- TRY IT: Below are entries; copy exactly the lines from the one with "Task: estimate the MVS" through the one with "Q: What does optB88-vdW", both included, and leave out the rest.

# # # # # # #

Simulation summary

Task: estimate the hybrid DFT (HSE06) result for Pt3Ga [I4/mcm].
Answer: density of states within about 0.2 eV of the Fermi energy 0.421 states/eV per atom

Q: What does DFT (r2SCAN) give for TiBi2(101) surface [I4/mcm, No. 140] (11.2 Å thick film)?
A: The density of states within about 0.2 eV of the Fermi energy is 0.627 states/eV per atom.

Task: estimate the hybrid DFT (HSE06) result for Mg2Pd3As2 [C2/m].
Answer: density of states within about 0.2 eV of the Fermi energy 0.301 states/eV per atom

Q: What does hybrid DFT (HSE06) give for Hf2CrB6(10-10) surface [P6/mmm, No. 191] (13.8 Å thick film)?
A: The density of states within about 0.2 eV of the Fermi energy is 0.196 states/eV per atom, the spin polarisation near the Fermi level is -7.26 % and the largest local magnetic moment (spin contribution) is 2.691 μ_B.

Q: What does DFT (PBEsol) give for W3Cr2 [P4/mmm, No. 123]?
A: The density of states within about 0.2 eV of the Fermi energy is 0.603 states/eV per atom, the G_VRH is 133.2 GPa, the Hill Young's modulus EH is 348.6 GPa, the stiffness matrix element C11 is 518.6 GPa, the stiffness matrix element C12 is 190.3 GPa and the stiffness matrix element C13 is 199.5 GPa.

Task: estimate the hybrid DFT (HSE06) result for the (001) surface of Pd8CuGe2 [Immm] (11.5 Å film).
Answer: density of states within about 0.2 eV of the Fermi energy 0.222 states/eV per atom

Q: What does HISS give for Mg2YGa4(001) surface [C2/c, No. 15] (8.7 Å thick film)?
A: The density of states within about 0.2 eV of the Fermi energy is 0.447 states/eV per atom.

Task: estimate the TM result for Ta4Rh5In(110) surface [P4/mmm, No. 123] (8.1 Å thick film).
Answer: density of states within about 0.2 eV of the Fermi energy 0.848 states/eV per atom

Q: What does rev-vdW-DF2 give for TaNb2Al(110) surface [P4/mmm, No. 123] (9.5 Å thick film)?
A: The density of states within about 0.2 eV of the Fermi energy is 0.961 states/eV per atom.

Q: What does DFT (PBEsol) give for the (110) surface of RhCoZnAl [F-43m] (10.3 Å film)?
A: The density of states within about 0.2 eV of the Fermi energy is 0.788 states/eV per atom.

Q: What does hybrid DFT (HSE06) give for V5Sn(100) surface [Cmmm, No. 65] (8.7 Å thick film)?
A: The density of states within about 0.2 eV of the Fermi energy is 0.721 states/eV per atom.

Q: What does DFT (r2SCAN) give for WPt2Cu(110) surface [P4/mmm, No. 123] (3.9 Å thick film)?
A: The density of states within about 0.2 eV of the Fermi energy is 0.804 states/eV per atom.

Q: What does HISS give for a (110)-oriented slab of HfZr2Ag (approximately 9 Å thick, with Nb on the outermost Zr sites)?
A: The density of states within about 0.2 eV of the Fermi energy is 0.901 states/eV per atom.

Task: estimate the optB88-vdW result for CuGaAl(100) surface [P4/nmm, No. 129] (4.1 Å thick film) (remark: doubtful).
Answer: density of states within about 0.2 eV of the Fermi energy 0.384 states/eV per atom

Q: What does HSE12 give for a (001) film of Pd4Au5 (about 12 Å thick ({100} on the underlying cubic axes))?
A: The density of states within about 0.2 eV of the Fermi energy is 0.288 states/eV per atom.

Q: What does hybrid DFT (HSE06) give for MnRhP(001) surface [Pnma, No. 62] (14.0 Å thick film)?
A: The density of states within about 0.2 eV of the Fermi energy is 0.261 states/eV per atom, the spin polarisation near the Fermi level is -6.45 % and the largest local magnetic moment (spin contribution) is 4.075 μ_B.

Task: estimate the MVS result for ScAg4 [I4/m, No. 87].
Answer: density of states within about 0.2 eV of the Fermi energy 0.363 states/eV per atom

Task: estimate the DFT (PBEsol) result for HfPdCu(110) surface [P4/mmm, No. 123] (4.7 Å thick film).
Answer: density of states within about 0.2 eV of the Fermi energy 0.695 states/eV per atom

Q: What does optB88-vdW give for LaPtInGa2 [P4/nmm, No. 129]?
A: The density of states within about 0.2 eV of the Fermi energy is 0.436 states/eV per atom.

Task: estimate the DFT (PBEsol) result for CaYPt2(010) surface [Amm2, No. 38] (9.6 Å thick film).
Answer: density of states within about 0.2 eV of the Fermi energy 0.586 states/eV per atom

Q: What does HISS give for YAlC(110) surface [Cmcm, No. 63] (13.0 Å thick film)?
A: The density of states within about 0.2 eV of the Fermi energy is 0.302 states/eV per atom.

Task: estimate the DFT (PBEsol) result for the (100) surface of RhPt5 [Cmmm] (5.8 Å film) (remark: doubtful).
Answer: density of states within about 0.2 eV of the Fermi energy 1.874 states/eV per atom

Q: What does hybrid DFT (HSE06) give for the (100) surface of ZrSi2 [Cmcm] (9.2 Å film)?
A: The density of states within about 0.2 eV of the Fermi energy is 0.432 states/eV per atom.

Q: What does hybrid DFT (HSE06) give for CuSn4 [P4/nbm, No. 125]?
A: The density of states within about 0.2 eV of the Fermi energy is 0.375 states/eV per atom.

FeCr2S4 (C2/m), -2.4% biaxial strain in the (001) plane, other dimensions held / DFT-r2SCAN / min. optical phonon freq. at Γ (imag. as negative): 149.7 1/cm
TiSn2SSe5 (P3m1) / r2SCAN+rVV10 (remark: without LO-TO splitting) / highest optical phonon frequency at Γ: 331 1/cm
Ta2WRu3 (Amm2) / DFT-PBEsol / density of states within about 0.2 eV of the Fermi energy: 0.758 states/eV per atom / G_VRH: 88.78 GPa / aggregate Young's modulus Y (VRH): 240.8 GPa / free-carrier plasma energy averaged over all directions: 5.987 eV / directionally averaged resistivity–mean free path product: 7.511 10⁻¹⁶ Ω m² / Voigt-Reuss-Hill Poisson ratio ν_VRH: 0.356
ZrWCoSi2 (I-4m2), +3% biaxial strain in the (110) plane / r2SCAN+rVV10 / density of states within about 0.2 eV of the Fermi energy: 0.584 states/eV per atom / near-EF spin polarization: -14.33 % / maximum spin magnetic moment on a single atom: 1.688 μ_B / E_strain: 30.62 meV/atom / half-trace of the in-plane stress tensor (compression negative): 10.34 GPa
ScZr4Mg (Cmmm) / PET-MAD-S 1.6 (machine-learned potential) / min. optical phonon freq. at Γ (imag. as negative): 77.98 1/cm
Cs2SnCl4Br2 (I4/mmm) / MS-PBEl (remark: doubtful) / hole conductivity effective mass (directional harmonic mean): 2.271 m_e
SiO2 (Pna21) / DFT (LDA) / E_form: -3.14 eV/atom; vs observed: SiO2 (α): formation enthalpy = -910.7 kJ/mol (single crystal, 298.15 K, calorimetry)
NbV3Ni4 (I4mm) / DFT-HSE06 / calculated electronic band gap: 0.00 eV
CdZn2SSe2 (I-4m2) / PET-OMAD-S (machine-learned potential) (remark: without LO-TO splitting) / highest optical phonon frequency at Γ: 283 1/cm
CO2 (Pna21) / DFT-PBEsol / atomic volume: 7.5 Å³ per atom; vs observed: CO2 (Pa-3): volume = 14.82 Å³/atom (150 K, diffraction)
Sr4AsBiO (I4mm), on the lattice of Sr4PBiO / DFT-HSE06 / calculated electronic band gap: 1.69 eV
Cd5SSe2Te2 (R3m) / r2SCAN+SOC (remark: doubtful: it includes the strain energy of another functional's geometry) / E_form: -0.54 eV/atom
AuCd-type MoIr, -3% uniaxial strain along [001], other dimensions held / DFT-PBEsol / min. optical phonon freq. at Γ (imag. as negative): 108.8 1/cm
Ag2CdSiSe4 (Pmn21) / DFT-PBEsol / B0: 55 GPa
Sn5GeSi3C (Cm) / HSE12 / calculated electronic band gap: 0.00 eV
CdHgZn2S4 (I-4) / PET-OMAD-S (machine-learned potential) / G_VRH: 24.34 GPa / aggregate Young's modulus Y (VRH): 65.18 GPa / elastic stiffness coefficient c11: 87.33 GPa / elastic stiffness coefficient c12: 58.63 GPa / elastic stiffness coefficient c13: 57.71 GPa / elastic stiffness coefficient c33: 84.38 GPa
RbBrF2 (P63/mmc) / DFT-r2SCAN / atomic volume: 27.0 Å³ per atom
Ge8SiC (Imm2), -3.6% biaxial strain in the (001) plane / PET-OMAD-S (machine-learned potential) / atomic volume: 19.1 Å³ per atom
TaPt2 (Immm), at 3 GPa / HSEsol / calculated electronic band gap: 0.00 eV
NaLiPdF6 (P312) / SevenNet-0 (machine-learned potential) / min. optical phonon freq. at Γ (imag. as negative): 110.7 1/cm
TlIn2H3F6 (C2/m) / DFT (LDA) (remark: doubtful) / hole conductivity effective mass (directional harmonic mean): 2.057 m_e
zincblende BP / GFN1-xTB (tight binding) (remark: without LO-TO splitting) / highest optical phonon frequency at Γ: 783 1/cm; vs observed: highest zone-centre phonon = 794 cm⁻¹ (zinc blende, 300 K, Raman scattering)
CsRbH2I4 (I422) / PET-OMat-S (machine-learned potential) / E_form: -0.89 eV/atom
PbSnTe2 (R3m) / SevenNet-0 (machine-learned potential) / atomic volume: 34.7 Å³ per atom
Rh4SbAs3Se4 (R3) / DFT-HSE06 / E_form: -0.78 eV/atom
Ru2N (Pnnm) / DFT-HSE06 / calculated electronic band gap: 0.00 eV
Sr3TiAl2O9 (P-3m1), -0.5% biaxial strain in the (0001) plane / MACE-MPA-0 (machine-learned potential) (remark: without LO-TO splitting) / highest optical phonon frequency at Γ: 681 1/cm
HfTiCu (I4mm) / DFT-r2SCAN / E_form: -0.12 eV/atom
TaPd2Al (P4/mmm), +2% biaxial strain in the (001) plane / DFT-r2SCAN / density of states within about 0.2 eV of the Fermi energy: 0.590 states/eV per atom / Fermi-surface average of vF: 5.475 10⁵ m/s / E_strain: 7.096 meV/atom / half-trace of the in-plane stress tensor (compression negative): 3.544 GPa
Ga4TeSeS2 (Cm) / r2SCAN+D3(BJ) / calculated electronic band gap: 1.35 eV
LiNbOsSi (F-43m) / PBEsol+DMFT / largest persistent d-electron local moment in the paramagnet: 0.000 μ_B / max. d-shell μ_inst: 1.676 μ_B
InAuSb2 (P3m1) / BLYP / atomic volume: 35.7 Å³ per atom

# # # # # # #

- EXERCISE SOLUTION:
Task: estimate the MVS result for ScAg4 [I4/m, No. 87].
Answer: density of states within about 0.2 eV of the Fermi energy 0.363 states/eV per atom

Task: estimate the DFT (PBEsol) result for HfPdCu(110) surface [P4/mmm, No. 123] (4.7 Å thick film).
Answer: density of states within about 0.2 eV of the Fermi energy 0.695 states/eV per atom

Q: What does optB88-vdW give for LaPtInGa2 [P4/nmm, No. 129]?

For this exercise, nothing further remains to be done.